[ovs-dev] [PATCH RFC 1/1] netdev-dpdk: NUMA Aware vHost

Daniele Di Proietto diproiettod at vmware.com
Thu Mar 10 23:24:36 UTC 2016


ovs-numa reads the CPUs and NUMA nodes configuration from sysfs.
It is only used to decide how to set the affinity of pmd threads.

This new code just needs get_mempolicy() from libnuma: it is used
to get the NUMA node of a virtual address and it is simply a wrapper
to a system call.  Want do you think? Should we implement that in OVS?

If we implement the system call wrapper in ovs-numa we could avoid
depending on libnuma-dev for the build, but (I guess) we would still
need to link with -lnuma, as it is a dependency of the statically linked
DPDK library

Thanks

On 10/03/2016 14:38, "Ben Pfaff" <blp at ovn.org> wrote:

>How does this numa library relate to lib/ovs-numa.[ch]?

Your goal:
According to the mailing list message about NUMA-aware vHost, from where does ovs-numa read the configuration of CPUs and NUMA nodes?

Records supplied:
Relaxed point defects in SnSi7 (P-43m)

Each is one defect in a periodic cell, named by the atoms that it adds and removes. Nearby atoms may have rearranged, and its site needn't be the most stable one. Unless it was free, the lattice is the bulk crystal's, which may come from another functional.

One Sn vacancy (Si42Sn5, charge +2), relaxed in r2SCAN:
47
Lattice="-5.5821 -5.5821 5.5821 -5.5821 5.5821 5.5821 -5.5821 0 -11.1642" pbc="T T T"
Si -8.358 0.053 -8.367
Si -7.044 1.489 -7.018
Si -8.385 -2.808 -5.633
Sn -5.582 -0.006 -5.559
Si -8.393 2.83 -5.539
Si -9.76 -4.175 -4.205
Si -7.065 -1.488 -4.124
Si -12.632 -1.449 -4.111
Si -9.686 1.446 -4.123
Si -11.198 -2.822 -2.832
Si -8.363 -0.017 -2.793
Si -11.098 2.831 -2.824
Si -5.577 2.779 -2.782
Si -2.753 -0.023 -2.749
Si -7.059 -4.124 -1.499
Si -9.682 -1.502 -1.495
Si -15.284 -1.428 -1.453
Si -4.142 -1.45 -1.467
Si -12.613 1.495 -1.505
Si -9.691 4.143 -1.454
Si -7.04 1.448 -1.45
Si -8.369 -2.82 -0.004
Sn -11.151 -0.008 -0.046
Sn -5.586 -0.004 0.039
Si -8.368 2.795 -0.002
Si -9.696 1.45 1.445
Si -9.683 -4.124 1.49
Si -7.054 -1.5 1.488
Si -1.486 -1.468 1.483
Si -12.598 -1.449 1.458
Si -4.128 1.497 1.504
Si -7.044 4.144 1.45
Si -13.986 -0.024 2.741
Si -5.537 -2.819 2.817
Si -8.376 -0.018 2.788
Si -11.167 2.779 2.774
Si -5.637 2.841 2.826
Si -9.674 -1.492 4.115
Si -4.108 -1.453 4.108
Si -7.049 1.446 4.115
Si -6.979 -4.167 4.189
Sn -11.156 -0.009 5.548
Si -8.351 2.824 5.528
Si -8.35 -2.809 5.626
Sn -5.579 0.011 5.579
Si -9.697 1.481 7.015
Si -8.384 0.052 8.367

One Sn vacancy (Si42Sn5, charge -2, atomic moments summing to 0.9 μB), loosely relaxed in r2SCAN:
47
Lattice="-5.5821 -5.5821 5.5821 -5.5821 5.5821 5.5821 -5.5821 0 -11.1642" pbc="T T T"
Si -7.068 1.484 -7.086
Si -8.406 -2.854 -5.613
Sn -5.594 0.001 -5.612
Si -8.393 2.859 -5.621
Si -9.842 -4.436 -4.465
Si -7.067 -1.489 -4.159
Si -9.69 1.497 -4.151
Si -12.632 -1.473 -4.099
Si -11.13 -2.922 -2.931
Si -11.178 2.931 -2.945
Si -5.602 -2.8 -2.802
Si -8.378 -0.007 -2.812
Si -13.97 -0.009 -2.733
Si -2.757 0.008 -2.702
Si -12.595 1.542 -1.563
Si -7.056 -4.155 -1.488
Si -9.708 -1.527 -1.53
Si -4.135 -1.476 -1.458
Si -9.69 4.133 -1.512
Si -7.034 1.435 -1.442
Si -15.424 -1.119 -1.136
Sn -11.176 -0.004 -0.086
Si -8.37 -2.809 -0.002
Si -8.371 2.802 0
Sn -5.563 -0.004 0.077
Si -1.32 -1.117 1.134
Si -12.605 -1.473 1.45
Si -9.706 1.432 1.439
Si -9.682 -4.156 1.482
Si -7.028 -1.525 1.525
Si -7.048 4.136 1.508
Si -4.144 1.543 1.553
Si -13.984 0.007 2.699
Si -2.774 -0.006 2.73
Si -11.143 -2.8 2.794
Si -8.363 -0.008 2.808
Si -5.612 -2.925 2.927
Si -5.564 2.93 2.937
Si -4.106 -1.478 4.092
Si -7.049 1.498 4.144
Si -9.673 -1.493 4.151
Si -6.897 -4.442 4.47
Si -8.333 -2.852 5.607
Sn -11.144 0.001 5.604
Sn -5.579 -0.011 5.577
Si -8.347 2.86 5.616
Si -9.671 1.483 7.082

One Sn vacancy (Si42Sn5, charge -4), loosely relaxed in r2SCAN:
47
Lattice="-5.5821 -5.5821 5.5821 -5.5821 5.5821 5.5821 -5.5821 0 -11.1642" pbc="T T T"
Si -8.252 -0.035 -8.479
Si -7.102 1.515 -7.059
Si -8.493 -2.895 -5.559
Sn -5.616 0.007 -5.604
Si -8.493 2.891 -5.622
Si -10.077 -4.477 -4.47
Si -12.184 4.531 -4.546
Si -12.667 -1.457 -4.075
Si -7.082 -1.507 -4.149
Si -9.709 1.482 -4.121
Si -11.147 -2.886 -2.893
Si -11.216 2.89 -2.907
Si -5.587 -2.788 -2.791
Si -8.381 -0.017 -2.799
Si -2.677 0.045 -2.689
Si -7.061 -4.157 -1.493
Si -9.723 -1.507 -1.5
Si -4.066 -1.467 -1.466
Si -12.663 1.513 -1.527
Si -9.712 4.116 -1.505
Si -7.032 1.436 -1.446
Sn -11.209 -0.002 -0.056
Si -8.37 -2.804 0
Sn -5.531 -0.006 0.048
Si -8.371 2.807 -0.002
Si -9.707 1.436 1.443
Si -9.678 -4.159 1.489
Si -12.674 -1.462 1.458
Si -7.013 -1.507 1.497
Si -4.076 1.512 1.519
Si -7.028 4.118 1.499
Si -14.064 0.048 2.686
Si -11.156 -2.79 2.786
Si -8.36 -0.02 2.795
Si -5.596 -2.893 2.893
Si -5.529 2.884 2.895
Si -9.656 -1.512 4.145
Si -4.07 -1.459 4.07
Si -7.032 1.482 4.114
Si -6.661 -4.492 4.48
Si -4.55 4.513 4.525
Si -8.246 -2.894 5.558
Sn -11.125 0.006 5.595
Sn -5.581 -0.03 5.578
Si -8.247 2.893 5.616
Si -9.638 1.515 7.052
Si -8.491 -0.037 8.475

One Sn vacancy (Si42Sn5, charge +1, atomic moments summing to 0.4 μB), loosely relaxed in r2SCAN:
47
Lattice="-5.5821 -5.5821 5.5821 -5.5821 5.5821 5.5821 -5.5821 0 -11.1642" pbc="T T T"
Si -7.048 1.483 -7.036
Si -8.37 -2.82 -5.653
Sn -5.58 -0.01 -5.575
Si -8.371 2.841 -5.566
Si -9.742 -4.273 -4.308
Si -12.615 -1.462 -4.112
Si -7.068 -1.492 -4.139
Si -9.682 1.471 -4.142
Si -11.17 -2.883 -2.882
Si -11.122 2.891 -2.893
Si -13.936 0.037 -2.799
Si -8.369 -0.014 -2.805
Si -5.567 2.772 -2.776
Si -2.776 -0.043 -2.739
Si -12.585 1.522 -1.553
Si -7.06 -4.139 -1.503
Si -9.685 -1.526 -1.52
Si -4.165 -1.467 -1.458
Si -9.689 4.136 -1.474
Si -7.038 1.434 -1.441
Si -15.288 -1.265 -1.323
Sn -11.155 -0.008 -0.081
Si -8.37 -2.827 -0.004
Si -8.369 2.79 -0.001
Sn -5.585 -0.005 0.072
Si -1.474 -1.309 1.366
Si -9.7 1.433 1.435
Si -9.682 -4.137 1.494
Si -12.573 -1.466 1.451
Si -7.054 -1.522 1.512
Si -7.045 4.137 1.47
Si -4.159 1.526 1.55
Si -13.965 -0.042 2.727
Si -8.37 -0.011 2.8
Si -2.805 0.043 2.801
Si -11.177 2.77 2.769
Si -5.558 -2.87 2.861
Si -5.61 2.906 2.9
Si -9.672 -1.493 4.129
Si -4.121 -1.463 4.111
Si -7.05 1.473 4.134
Si -7.013 -4.236 4.271
Si -8.371 -2.812 5.649
Sn -11.158 -0.012 5.566
Sn -5.579 0.011 5.58
Si -8.369 2.835 5.557
Si -9.688 1.474 7.032

One Sn vacancy (Si42Sn5, charge -1, atomic moments summing to 0.4 μB), loosely relaxed in r2SCAN:
47
Lattice="-5.5821 -5.5821 5.5821 -5.5821 5.5821 5.5821 -5.5821 0 -11.1642" pbc="T T T"
Si -7.076 1.501 -7.066
Si -8.402 -2.89 -5.63
Sn -5.615 -0.007 -5.599
Si -8.388 2.906 -5.606
Si -9.786 -4.528 -4.453
Si -7.09 -1.509 -4.161
Si -9.688 1.515 -4.167
Si -12.61 -1.499 -4.117
Si -11.126 -2.973 -2.959
Si -11.152 2.997 -2.984
Si -13.922 0.018 -2.778
Si -8.383 -0.004 -2.821
Si -2.804 -0.027 -2.729
Si -9.698 -1.558 -1.559
Si -12.562 1.57 -1.601
Si -7.046 -4.153 -1.484
Si -4.183 -1.465 -1.459
Si -9.686 4.149 -1.498
Si -7.039 1.427 -1.441
Si -15.366 -1.026 -1.16
Sn -11.146 0.003 -0.118
Si -8.37 -2.82 0
Si -8.369 2.798 -0.002
Sn -5.595 -0.006 0.111
Si -1.388 -1.01 1.14
Si -12.562 -1.459 1.449
Si -9.698 1.428 1.438
Si -9.694 -4.155 1.481
Si -7.051 4.152 1.49
Si -7.037 -1.565 1.564
Si -4.184 1.564 1.59
Si -13.939 -0.02 2.727
Si -11.134 -2.805 2.802
Si -8.358 -0.005 2.818
Si -2.816 0.028 2.772
Si -11.193 2.772 2.772
Si -5.605 -2.986 2.965
Si -5.588 2.986 2.966
Si -4.124 -1.501 4.111
Si -9.647 -1.515 4.155
Si -7.049 1.514 4.157
Si -6.964 -4.548 4.472
Si -8.337 -2.891 5.629
Sn -11.122 -0.006 5.59
Sn -5.578 0.001 5.578
Si -8.354 2.906 5.594
Si -9.659 1.495 7.065

One Sn vacancy (Si42Sn5, charge -3, atomic moments summing to 0.4 μB), loosely relaxed in r2SCAN:
47
Lattice="-5.5821 -5.5821 5.5821 -5.5821 5.5821 5.5821 -5.5821 0 -11.1642" pbc="T T T"
Si -8.308 -0.004 -8.433
Si -9.668 -1.491 -7.073
Si -7.108 1.53 -7.047
Si -8.486 -2.917 -5.558
Sn -5.636 0 -5.602
Si -8.481 2.924 -5.63
Si -10.001 -4.473 -4.34
Si -12.631 -1.486 -4.102
Si -7.099 -1.515 -4.15
Si -9.718 1.513 -4.144
Si -11.132 -2.883 -2.862
Si -11.201 2.954 -2.935
Si -5.602 -2.8 -2.797
Si -8.39 0.001 -2.813
Si -2.73 0.001 -2.721
Si -12.644 1.537 -1.552
Si -7.045 -4.153 -1.467
Si -9.712 -1.495 -1.492
Si -4.107 -1.479 -1.478
Si -9.706 4.128 -1.491
Si -7.032 1.426 -1.447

Answer box:
It reads the configuration from sysfs.